_PROBLEM TO SOLVE_
When a line in the entries contains the word "GPAW", copy that line in full.
*** Opening of GIVEN RECORDS ***
Relaxed structures: MgLa2HfO6

In MgLa2HfO6, every La atom was replaced by Sc, Y or Lu. Each began in the structure of MgLa2HfO6, and the atoms and the lattice relaxed within its symmetry.

MgSc2HfO6 (R-3), relaxed in LDA (GPAW):
{"group": "R-3", "cell": {"a": 5.327, "c": 14.156}, "sites": [["Hf", "3b", 0, 0, 0.5], ["Mg", "3a", 0, 0, 0], ["O", "18f", 0.02, 0.3107, 0.0939], ["Sc", "6c", 0, 0, 0.2003]]}

MgY2HfO6 (R-3), relaxed in LDA (GPAW):
{"group": "R-3", "cell": {"a": 5.533, "c": 13.596}, "sites": [["Hf", "3b", 0, 0, 0.5], ["Mg", "3a", 0, 0, 0], ["O", "18f", 0.0159, 0.3983, 0.757], ["Y", "6c", 0, 0, 0.2211]]}

MgLu2HfO6 (R-3), relaxed in r2SCAN (VASP):
{"group": "R-3", "cell": {"a": 5.544, "c": 13.973}, "sites": [["Hf", "3b", 0, 0, 0.5], ["Lu", "6c", 0, 0, 0.2139], ["Mg", "3a", 0, 0, 0], ["O", "18f", 0.0166, 0.3944, 0.7582]]}

MgLu2HfO6 (R-3), relaxed in PBEsol (VASP):
{"group": "R-3", "cell": {"a": 5.525, "c": 14.063}, "sites": [["Hf", "3b", 0, 0, 0.5], ["Lu", "6c", 0, 0, 0.2121], ["Mg", "3a", 0, 0, 0], ["O", "18f", 0.0171, 0.3932, 0.7587]]}

MgLu2HfO6 (R-3), relaxed in LDA (GPAW):
{"group": "R-3", "cell": {"a": 5.482, "c": 13.849}, "sites": [["Hf", "3b", 0, 0, 0.5], ["Lu", "6c", 0, 0, 0.2127], ["Mg", "3a", 0, 0, 0], ["O", "18f", 0.0187, 0.3932, 0.7584]]}

MgY2HfO6 (R-3), held on the lattice of MgLa2HfO6, relaxed in r2SCAN (VASP):
{"group": "R-3", "cell": {"a": 5.718, "c": 13.751}, "sites": [["Hf", "3b", 0, 0, 0.5], ["Mg", "3a", 0, 0, 0], ["O", "18f", 0.0121, 0.616, 0.7577], ["Y", "6c", 0, 0, 0.2207]]}

MgY2HfO6 (R-3), held on the lattice of MgLa2HfO6, relaxed in PBEsol (VASP):
{"group": "R-3", "cell": {"a": 5.702, "c": 13.661}, "sites": [["Hf", "3b", 0, 0, 0.5], ["Mg", "3a", 0, 0, 0], ["O", "18f", 0.013, 0.6179, 0.758], ["Y", "6c", 0, 0, 0.2196]]}

MgY2HfO6 (R-3), held on the lattice of MgLa2HfO6, relaxed in LDA (GPAW):
{"group": "R-3", "cell": {"a": 5.665, "c": 13.516}, "sites": [["Hf", "3b", 0, 0, 0.5], ["Mg", "3a", 0, 0, 0], ["O", "18f", 0.0149, 0.6197, 0.7581], ["Y", "6c", 0, 0, 0.2193]]}

MgY2HfO6 (R-3), held on the lattice of MgLa2HfO6, relaxed in HSE06 (VASP):
{"group": "R-3", "cell": {"a": 5.714, "c": 13.744}, "sites": [["Hf", "3b", 0, 0, 0.5], ["Mg", "3a", 0, 0, 0], ["O", "18f", 0.0125, 0.6176, 0.7584], ["Y", "6c", 0, 0, 0.2184]]}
*** Close of GIVEN RECORDS ***
_YOUR RESPONSE_
MgSc2HfO6 (R-3), relaxed in LDA (GPAW):
MgY2HfO6 (R-3), relaxed in LDA (GPAW):
MgLu2HfO6 (R-3), relaxed in LDA (GPAW):
MgY2HfO6 (R-3), held on the lattice of MgLa2HfO6, relaxed in LDA (GPAW):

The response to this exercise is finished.